[petsc-users] How to understand these error messages

Fande Kong fd.kong at siat.ac.cn
Sun Oct 20 15:04:39 CDT 2013


This behaviour is really, really strange.

The yellowstone supercomputer updated the IBM PE to version 1.3.0.4 about
two months ago (
https://dailyb.cisl.ucar.edu/bulletins/yellowstone-outage-august-27-update-ibm-pe-and-lsf).
I recompiled the petsc and my code as they suggested.

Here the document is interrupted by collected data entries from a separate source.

Relaxed structures from a DFT study of these cases:
- tetrakis(dimethylamido)hafnium adsorbed on a full inhibitor layer of hexafluoroacetylacetone (enol) (bound by Hhfac → C5HO2F6* + ½ H2; 2.7 per nm²) on bare Cu(111)
- the reaction Hf(NMe2)4 → C8H23HfN4* + H* (by C-H scission; Hf(NMe2)4 = tetrakis(dimethylamido)hafnium) at a full inhibitor layer of hexafluoroacetylacetone (enol) (bound by Hhfac → C5HO2F6* + ½ H2; 2.7 per nm²) on bare Cu(111)
- the reaction [C5HF6O2]* + Hf(NMe2)4 → NMe2* + [C5HF6O2]Hf(NMe2)3* (Hf(NMe2)4 = tetrakis(dimethylamido)hafnium) at a full inhibitor layer of hexafluoroacetylacetone (enol) (bound by Hhfac → C5HO2F6* + ½ H2; 2.7 per nm²) on bare Cu(111)
- the reaction Hf(NMe2)4 → Hf(NMe2)3* + NMe2* (Hf(NMe2)4 = tetrakis(dimethylamido)hafnium) at a full inhibitor layer of hexafluoroacetylacetone (enol) (bound by Hhfac → C5HO2F6* + ½ H2; 2.7 per nm²) on bare Cu(111)
- tetrakis(dimethylamido)hafnium adsorbed on a full inhibitor layer of hexafluoroacetylacetone (enol) (bound by Hhfac → C5HO2F6* + ½ H2; 2.7 per nm²), less one molecule per cell, on bare Cu(111)
- the reaction Hf(NMe2)4 → C8H23HfN4* + H* (by C-H scission; Hf(NMe2)4 = tetrakis(dimethylamido)hafnium) at a full inhibitor layer of hexafluoroacetylacetone (enol) (bound by Hhfac → C5HO2F6* + ½ H2; 2.7 per nm²), less one molecule per cell, on bare Cu(111)
- the reaction Hf(NMe2)4 → Hf(NMe2)3* + NMe2* (Hf(NMe2)4 = tetrakis(dimethylamido)hafnium) at a full inhibitor layer of hexafluoroacetylacetone (enol) (bound by Hhfac → C5HO2F6* + ½ H2; 2.7 per nm²), less one molecule per cell, on bare Cu(111)
- the reaction [C5HF6O2]* + Hf(NMe2)4 → NMe2* + [C5HF6O2]Hf(NMe2)3* (Hf(NMe2)4 = tetrakis(dimethylamido)hafnium) at a full inhibitor layer of hexafluoroacetylacetone (enol) (bound by Hhfac → C5HO2F6* + ½ H2; 2.7 per nm²), less one molecule per cell, on bare Cu(111)

They can include metastable forms and reference structures, such as a clean host or a free molecule. Learned potentials proposed many of the starting structures, and made any amorphous part.

A slab (C23Cu108F18H27HfN4O6), relaxed in r2SCAN+rVV10 with the first 54 atoms held:
187
Lattice="13.0813 0 0 -6.5407 11.3288 0 0 0 27.5" pbc="T T F"
Cu 2.907 0 6
Cu 7.267 0 6
Cu 11.628 0 6
Cu 0.727 1.259 6
Cu 5.087 1.259 6
Cu 9.448 1.259 6
Cu -1.454 2.518 6
Cu 2.907 2.518 6
Cu 7.267 2.518 6
Cu 0.727 3.776 6
Cu 5.087 3.776 6
Cu 9.448 3.776 6
Cu -1.454 5.035 6
Cu 2.907 5.035 6
Cu 7.267 5.035 6
Cu -3.634 6.294 6
Cu 0.727 6.294 6
Cu 5.087 6.294 6
Cu -1.454 7.553 6
Cu 2.907 7.553 6
Cu 7.267 7.553 6
Cu -3.634 8.811 6
Cu 0.727 8.811 6
Cu 5.087 8.811 6
Cu -5.814 10.07 6
Cu -1.453 10.07 6
Cu 2.907 10.07 6
Cu 1.454 0 8.055
Cu 5.814 0 8.055
Cu 10.174 0 8.055
Cu -0.727 1.259 8.055
Cu 3.634 1.259 8.055
Cu 7.994 1.259 8.055
Cu 1.454 2.518 8.055
Cu 5.814 2.518 8.055
Cu 10.174 2.518 8.055
Cu -0.727 3.776 8.055
Cu 3.634 3.776 8.055
Cu 7.994 3.776 8.055
Cu -2.907 5.035 8.055
Cu 1.454 5.035 8.055
Cu 5.814 5.035 8.055
Cu -0.727 6.294 8.055
Cu 3.634 6.294 8.055
Cu 7.994 6.294 8.055
Cu -2.907 7.553 8.055
Cu 1.454 7.553 8.055
Cu 5.814 7.553 8.055
Cu -5.087 8.811 8.055
Cu -0.727 8.811 8.055
Cu 3.634 8.811 8.055
Cu -2.907 10.07 8.055
Cu 1.454 10.07 8.055
Cu 5.814 10.07 8.055
Cu 2.17 1.244 10.104
Cu 6.528 1.24 10.099
Cu 10.903 1.223 10.113
Cu -0.008 2.505 10.088
Cu 4.356 2.496 10.099
Cu 8.72 2.513 10.089
Cu 2.177 3.763 10.142
Cu 6.548 3.771 10.087
Cu 10.883 3.77 10.08
Cu 0.002 5.026 10.121
Cu 4.332 5.023 10.112
Cu 8.712 5.026 10.054
Cu -2.2 6.287 10.093
Cu 6.534 6.273 10.087
Cu 0.005 7.521 10.118
Cu 4.348 7.541 10.079
Cu 8.71 7.531 10.093
Cu -2.184 8.801 10.08
Cu 2.174 8.795 10.083
Cu 6.538 8.815 10.111
Cu -4.378 10.064 10.115
Cu -0.001 10.053 10.082
Cu 4.359 10.068 10.125
Cu -2.184 11.319 10.099
Cu 2.174 11.312 10.085
Cu 2.165 6.267 10.155
Cu 6.525 11.313 10.156
Cu 0.7 1.24 12.109
Cu 9.405 1.249 12.11
Cu 2.937 2.533 12.11
Cu 7.262 2.488 12.116
Cu 11.549 2.529 12.077
Cu 0.676 3.775 12.134
Cu 5.13 3.777 12.089
Cu -1.496 5.022 12.088
Cu 5.092 6.298 12.105
Cu -1.48 7.535 12.116
Cu 7.246 7.536 12.105
Cu 2.911 7.57 12.123
Cu -3.619 8.76 12.106
Cu 0.724 8.801 12.118
Cu 5.065 8.772 12.121
Cu -1.432 10.022 12.106
Cu 2.875 10.05 12.121
Cu -3.616 11.26 12.109
Cu 0.728 11.297 12.133
Cu 5.152 1.23 12.158
Cu 9.41 3.775 12.152
Cu 2.914 5.04 12.24
Cu 7.261 5.027 12.153
Cu 0.703 6.287 12.246
Cu 9.423 6.278 12.165
Cu 7.261 10.034 12.21
Cu 5.047 11.304 12.261
H 8.681 5.062 13.104
O 3.546 1.289 13.724
O 0.855 2.325 13.849
O 3.057 4.701 14.247
O -5.403 10.348 14.186
O 11.527 0.158 14.295
O 0.433 5.999 14.264
H 9.315 3.142 14.644
H -2.791 5.178 14.852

Unfortunately, this
problem reoccurs even with small the number of processors (512 cores).

The problem only happened before with large the number of processors and
large the size of problem, but now this problem occurs even with small the
number of processors and small problem for using IBM MPI or intel MPI.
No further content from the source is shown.